There was a lot of speculation about the sale, but in recent weeks it has been overshadowed as a local talking point by the vast numbers of American crayfish that have colonised the river Evenlode, the Thames tributary that runs through the valley. Three people have called to tell me that it's nearly crayfish season, and any idle chat soon blows round to the subject. You simply have to have a view on the crayfish. My dad thought he'd get ahead of the game and went to the fishing tackle shop in Chipping Norton. They see crayfish as a bit below them though, andsaid it was a fishing shop, not a crayfish-catching shop. He bought a net in any case.

The crayfish were forgotten over the weekend though when a bric-a-brac sale was announced at the big house. With all country fetes and jumble sales, you have to get there at the start. At two o'clock it was a total scramble. People leapt out of their 4x4s and hoofed it over Repton's billiard lawns in the rain. The house was heaving with middle-class bargain hunters.

I'm dismayed to say I was overcome with the fever myself and tore right into the bundle. I practically knocked the chatelaine flying as she came over to say, "Hello again!" just at the moment I spotted her vintage Bang & Olufsen hi-fi with a very reasonable price tag on it. I think I'd buy everything second-hand if I could. I get much more excited at reclamation yards than I do on Bond Street. Retail is too predictable. In a junk shop, you never know what you're going to see. You might buy something you didn't even know you wanted. I was quite ashamed about my behaviour, though, and went to look for our hostess to apologise. She had her hands full in the china section and I couldn't help noticing the films. I got a bin-liner full of those.

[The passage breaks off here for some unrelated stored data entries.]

compound; space group; system; functional; remark; result
Hf3C2 (hafnium carbide); P-3m1, #164; -; r2SCAN; -; density of electronic states g(E) within roughly 0.2 eV on either side of the Fermi level 0.516 states/eV per atom
V3Mo2; R-3m; at 3 GPa; PBEsol; -; density of electronic states g(E) within roughly 0.2 eV on either side of the Fermi level 0.840 states/eV per atom
2H-vanadium ditelluride; P63/mmc, #194; -; LDA; -; "density of electronic states g(E) within roughly 0.2 eV on either side of the Fermi level 0.785 states/eV per atom; spin polarization around the Fermi energy -15.14 %; max. atomic spin moment ms 0.581 Bohr magnetons"
Ta2Nb2CN3; Amm2; -; HISS; -; density of electronic states g(E) within roughly 0.2 eV on either side of the Fermi level 0.357 states/eV per atom
BaPtSn3; I4mm; -; OFR2; -; density of electronic states g(E) within roughly 0.2 eV on either side of the Fermi level 0.342 states/eV per atom
Hf3Se4Te2; P-3m1; -; BEEF-vdW; -; density of electronic states g(E) within roughly 0.2 eV on either side of the Fermi level 0.191 states/eV per atom
Cu2SnTe3 (copper tin telluride); Imm2, #44; +1.6% biaxial (001) strain at constant perpendicular cell length; r2SCAN; -; "density of electronic states g(E) within roughly 0.2 eV on either side of the Fermi level 0.107 states/eV per atom; strain-induced change in total energy 4.974 meV/atom; average in-plane normal stress (+ tensile, − compressive) 1.664 GPa"
intermetallic HfNi5Al4; P4/mmm, #123; -; vdW-DF3-opt2; -; density of electronic states g(E) within roughly 0.2 eV on either side of the Fermi level 0.595 states/eV per atom
Zr2Se; P4/nmm; -; r2SCAN; -; "density of electronic states g(E) within roughly 0.2 eV on either side of the Fermi level 0.600 states/eV per atom; isotropically averaged Drude plasma energy 2.878 eV; Drude ħω_p (ab-plane component) 3.338 eV; bare c-axis plasma frequency ωp,c 1.599 eV; (ρλ)_avg over directions 23.77 10⁻¹⁶ Ω m²; in-plane ρλ product 17.88 10⁻¹⁶ Ω m²"
intermetallic ScRhNiGa; F-43m, #216; -; BLYP; -; "density of electronic states g(E) within roughly 0.2 eV on either side of the Fermi level 0.802 states/eV per atom; ⟨vF⟩ 3.762 10⁵ m/s"
intermetallic Zr4Cr; R-3m, #166; -; LDA; -; density of electronic states g(E) within roughly 0.2 eV on either side of the Fermi level 1.073 states/eV per atom
A15 Nb3Rh; -; +1.5% biaxial strain parallel to (001); r2SCAN+SOC; -; "density of electronic states g(E) within roughly 0.2 eV on either side of the Fermi level 0.663 states/eV per atom; strain-induced change in total energy 10.27 meV/atom; average in-plane normal stress (+ tensile, − compressive) 6.279 GPa"
HfSb2 (hafnium diantimonide); P4/nmm, #129; -; LDA (VWN); -; density of electronic states g(E) within roughly 0.2 eV on either side of the Fermi level 0.381 states/eV per atom
Hf5Si (hafnium silicide); R32, #155; -; rev-vdW-DF2; -; density of electronic states g(E) within roughly 0.2 eV on either side of the Fermi level 0.656 states/eV per atom
V2Ga; I4/mmm; on the lattice of V2Al; r2SCAN+D3(BJ); -; "density of electronic states g(E) within roughly 0.2 eV on either side of the Fermi level 0.785 states/eV per atom; ⟨vF⟩ 3.084 10⁵ m/s; isotropically averaged Drude plasma energy 4.122 eV; Drude ħω_p (ab-plane component) 4.823 eV; (ρλ)_avg over directions 10.34 10⁻¹⁶ Ω m²; in-plane ρλ product 7.503 10⁻¹⁶ Ω m²"
intermetallic AgMgSn; I4mm, #107; lattice parameters set to AgInSn values; WC; -; density of electronic states g(E) within roughly 0.2 eV on either side of the Fermi level 0.398 states/eV per atom
Y2Sc6O (yttrium scandium oxide); Fm-3m, #225; -; HLE17; -; density of electronic states g(E) within roughly 0.2 eV on either side of the Fermi level 1.560 states/eV per atom
intermetallic TiIn; Pmma, #51; -; vdW-DF-C09; doubtful: the average over energy may be far from the value at the Fermi level itself, and can even change the other way; density of electronic states g(E) within roughly 0.2 eV on either side of the Fermi level 1.104 states/eV per atom
intermetallic WAg; P4/nmm, #129; -; LDA; -; density of electronic states g(E) within roughly 0.2 eV on either side of the Fermi level 0.384 states/eV per atom
Mg4Pd2SnGe (magnesium palladium tin germanide); P-6m2, #187; -; r2SCAN; -; density of electronic states g(E) within roughly 0.2 eV on either side of the Fermi level 0.229 states/eV per atom
InGa4AsBi4; R3m, #160; -; OFR2; -; density of electronic states g(E) within roughly 0.2 eV on either side of the Fermi level 0.128 states/eV per atom
intermetallic Fe2CoMn2Ni; P4mm, #99; lattice parameters set to Fe2CoPt2Ni values; rVV10; -; "density of electronic states g(E) within roughly 0.2 eV on either side of the Fermi level 1.653 states/eV per atom; spin polarization around the Fermi energy -36.80 %; max. atomic spin moment ms 3.149 Bohr magnetons"
YNi2Ga2C; P4/mmm; -; HSE06; -; "density of electronic states g(E) within roughly 0.2 eV on either side of the Fermi level 0.305 states/eV per atom; polycrystalline shear modulus in the Voigt-Reuss-Hill approximation 79.68 GPa; Hill-averaged Young's modulus 202.5 GPa; elastic stiffness constant C11 256.1 GPa; elastic stiffness constant C12 102.5 GPa; elastic stiffness constant C13 93.93 GPa"
BaAu2BAs; I4mm, #107; lattice parameters set to BaIr2BAs values; r2SCAN+D3(BJ); -; density of electronic states g(E) within roughly 0.2 eV on either side of the Fermi level 0.469 states/eV per atom
intermetallic LaCuSn3; I4mm, #107; -; r2SCAN; -; "density of electronic states g(E) within roughly 0.2 eV on either side of the Fermi level 0.414 states/eV per atom; isotropically averaged Drude plasma energy 5.299 eV; Drude ħω_p (ab-plane component) 6.211 eV; bare c-axis plasma frequency ωp,c 2.659 eV; (ρλ)_avg over directions 15.35 10⁻¹⁶ Ω m²; in-plane ρλ product 11.62 10⁻¹⁶ Ω m²"
Ca2IrB (calcium iridium boride); R3m, #160; -; LDA; -; "density of electronic states g(E) within roughly 0.2 eV on either side of the Fermi level 0.576 states/eV per atom; isotropically averaged Drude plasma energy 3.759 eV; Drude ħω_p (ab-plane component) 4.248 eV; bare c-axis plasma frequency ωp,c 2.510 eV; (ρλ)_avg over directions 17.53 10⁻¹⁶ Ω m²; in-plane ρλ product 14.13 10⁻¹⁶ Ω m²"
intermetallic WMoCuPt; Pmmm, #47; -; r2SCAN; -; "density of electronic states g(E) within roughly 0.2 eV on either side of the Fermi level 0.733 states/eV per atom; ⟨vF⟩ 4.329 10⁵ m/s"
Ir2PdGa3; P4/mmm; -; HSE06; -; "density of electronic states g(E) within roughly 0.2 eV on either side of the Fermi level 0.200 states/eV per atom; polycrystalline shear modulus in the Voigt-Reuss-Hill approximation 71.40 GPa; Hill-averaged Young's modulus 192.0 GPa; elastic stiffness constant C11 370.5 GPa; elastic stiffness constant C12 99.24 GPa; elastic stiffness constant C13 170.0 GPa"
Hf2NbN; Cmmm; -; r2SCAN+SOC; -; "density of electronic states g(E) within roughly 0.2 eV on either side of the Fermi level 0.462 states/eV per atom; ⟨vF⟩ 3.869 10⁵ m/s"
LaScS2 (lanthanum scandium sulfide); P4/mmm, #123; -; PBEsol; -; "density of electronic states g(E) within roughly 0.2 eV on either side of the Fermi level 0.635 states/eV per atom; ⟨vF⟩ 5.678 10⁵ m/s; polycrystalline shear modulus in the Voigt-Reuss-Hill approximation 39.50 GPa; Hill-averaged Young's modulus 103.8 GPa; elastic stiffness constant C11 143.8 GPa; elastic stiffness constant C12 108.6 GPa"
intermetallic TaCu2Al3; P4mm, #99; -; PBEsol; -; "density of electronic states g(E) within roughly 0.2 eV on either side of the Fermi level 0.455 states/eV per atom; isotropically averaged Drude plasma energy 5.661 eV; Drude ħω_p (ab-plane component) 6.027 eV; bare c-axis plasma frequency ωp,c 4.848 eV; (ρλ)_avg over directions 9.965 10⁻¹⁶ Ω m²; in-plane ρλ product 9.050 10⁻¹⁶ Ω m²"
SrIr2B2 (strontium iridium boride); Fddd, #70; -; rMS-RPBEl; -; density of electronic states g(E) within roughly 0.2 eV on either side of the Fermi level 0.171 states/eV per atom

Simulation summary

* HfTiSe3Te (P3m1), Bi substituting for Te, 1 in 4: DFT-LDA DOS within ~0.4 eV of EF 0.456 states/eV per atom
* Nb-Cu compound Nb4Cu3 (Cmmm), cobalt substituting for copper, substitution level 1/12: GGA-PBEsol DOS within ~0.4 eV of EF 0.909 states/eV per atom
* Ge4 Si5 Sn3 (Cm): DFT-LDA DOS within ~0.4 eV of EF 0.101 states/eV per atom
* strontium platinum gold germanide Sr2Pt3AuGe4 (P-4m2), neutral germanium monovacancy (site 2 of 3), 30-atom supercell: r2SCAN+SOC DOS within ~0.4 eV of EF 0.425 states/eV per atom
* Co-Ni-Cu-Al compound Co2NiCuAl4 (Amm2), neutral copper monovacancy, 32-atom supercell: HSE DOS within ~0.4 eV of EF 0.276 states/eV per atom
* Pd2CuSn (P4/mmm), neutral Sn-on-Pd antisite, 32-atom cell: GGA-PBEsol DOS within ~0.4 eV of EF 0.432 states/eV per atom
* strontium magnesium rhodium arsenide Sr2MgRh4As3 (C222), gold substituting for rhodium (site 2 of 3), substitution level 1/12: GGA-PBEsol DOS within ~0.4 eV of EF 0.579 states/eV per atom
* MgNiZn11 (P-1): GGA-PBEsol DOS within ~0.4 eV of EF 0.316 states/eV per atom
* δ-WN (P-6m2), lanthanum substituting for tungsten, 5.56% La doping: optPBE-vdW DOS within ~0.4 eV of EF 0.272 states/eV per atom
* magnesium palladium arsenide MgPd4As2 (P1): rev-vdW-DF2 DOS within ~0.4 eV of EF 0.404 states/eV per atom
* La3YBi4 (Cmmm): LAK DOS within ~0.4 eV of EF 0.139 states/eV per atom
* Au-Ag-Ga compound Au5AgGa (P4/mmm): HSE DOS within ~0.4 eV of EF 0.241 states/eV per atom
* niobium oxide NbO (Pm-3m), sulfur substituting for oxygen, substitution level 1/12: HSE DOS within ~0.4 eV of EF 0.269 states/eV per atom
* Pt-Cu compound PtCu3 (I4/mmm): r²SCAN DOS within ~0.4 eV of EF 0.345 states/eV per atom
* Nb5MoC6 (P-62m): GGA-PBEsol DOS within ~0.4 eV of EF 0.710 states/eV per atom, Hill shear modulus 124.3 GPa, E_VRH 327.6 GPa, maximum phonon frequency at Γ (simulation cell) 697.9 1/cm, energy relative to the composition-weighted average of MoC and NbC in their P-6m2 forms 8.058 meV atom⁻¹, Poisson's ratio (Hill) 0.318
* strontium cobalt copper phosphide Sr2CoCuP2 (P-6m2), neutral strontium monovacancy, 24-atom supercell: r²SCAN DOS within ~0.4 eV of EF 0.286 states/eV per atom, spin polarisation near the Fermi level -15.62 %, maximum site-projected spin moment 1.688 μ_B
* Mg-Ag-Bi compound MgAg6Bi (P-6m2), neutral silver monovacancy (site 2 of 2), 24-atom supercell: GGA-PBEsol DOS within ~0.4 eV of EF 0.328 states/eV per atom
* titanium tantalum niobium carbide TiTa3NbC5 (Cm), neutral tantalum monovacancy (site 3 of 3), 30-atom supercell: MS0 DOS within ~0.4 eV of EF 0.250 states/eV per atom
* hafnium gallium tin nitride Hf4GaSnN2 (P-6m2), neutral hafnium-on-gallium antisite defect, 32-atom supercell: mBEEF DOS within ~0.4 eV of EF 0.395 states/eV per atom
* Ru-Cu-Zn compound RuCu3Zn4 (P4/mmm): r²SCAN DOS within ~0.4 eV of EF 0.349 states/eV per atom
* Ni3 S2 Se2 Sn1 (C2), neutral sulfur monovacancy, 32-atom supercell: HSE DOS within ~0.4 eV of EF 0.548 states/eV per atom
* Mo-Cu-Al compound Mo3Cu4Al4 (Cm): HSE DOS within ~0.4 eV of EF 0.304 states/eV per atom
* lanthanum palladium gold antimonide La2Pd3AuSb4 (P-4m2), neutral antimony monovacancy (site 2 of 3), 30-atom supercell: GGA-PBEsol DOS within ~0.4 eV of EF 0.402 states/eV per atom
* Y-Fe-Ni compound Y3Fe8Ni (R-3m), neutral nickel-on-iron antisite defect (7-fold site), 36-atom supercell: GGA-PBEsol DOS within ~0.4 eV of EF 1.052 states/eV per atom, spin polarisation near the Fermi level -26.38 %, net spin magnetic moment per cell 46.35 μ_B, maximum site-projected spin moment 2.293 μ_B
* lanthanum zinc silicide LaZnSi (Cmcm): r²SCAN DOS within ~0.4 eV of EF 0.561 states/eV per atom, Hill shear modulus 62.24 GPa, E_VRH 148.8 GPa, Poisson's ratio (Hill) 0.195, polycrystalline longitudinal sound velocity 5.364 km s⁻¹, transverse acoustic velocity vT in polycrystalline form 3.302 km s⁻¹
* Sc2SnN (P63/mmc): v2-sregTM DOS within ~0.4 eV of EF 0.339 states/eV per atom
* Al2 C1 N1 Ta4 (P-3m1), sulfur substituting for nitrogen, substitution level 1/4: HSE12+SOC DOS within ~0.4 eV of EF 0.290 states/eV per atom
* Ba-Pt-Al compound BaPt2Al2 (I4/mmm), palladium substituting for platinum, 25% Pd doping: r²SCAN DOS within ~0.4 eV of EF 0.458 states/eV per atom
* rock-salt ScSe (Fm-3m), Ge substituting for Sc, 1 in 16: HSE DOS within ~0.4 eV of EF 0.454 states/eV per atom
* palladium chromium oxide PdCrO4 (I4_1md): r2SCAN+rVV10 DOS within ~0.4 eV of EF 0.262 states/eV per atom, spin polarisation near the Fermi level 94.06 %, maximum site-projected spin moment 1.886 μ_B
* Al2 As1 P1 (R-3m): MS-PBEl DOS within ~0.4 eV of EF 0.288 states/eV per atom
* Pd-In compound Pd2In (C2/m), neutral palladium monovacancy (next to 5 In and 7 Pd), 36-atom supercell: r2SCAN+D3(BJ) DOS within ~0.4 eV of EF 0.318 states/eV per atom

Our friend Julia arrived as we were leaving. I thought she might burst into tears when Claire said, "There are just cakes now." It was true. It was all over. It was nearly ten past two and the house had been completely emptied. All the money went to charity. Julia got a nice cake, and the neighbours got de-cluttered. We've been spring-cleaning all week and I'm really not sure which is better, de-cluttering, or re-cluttering. It's all good.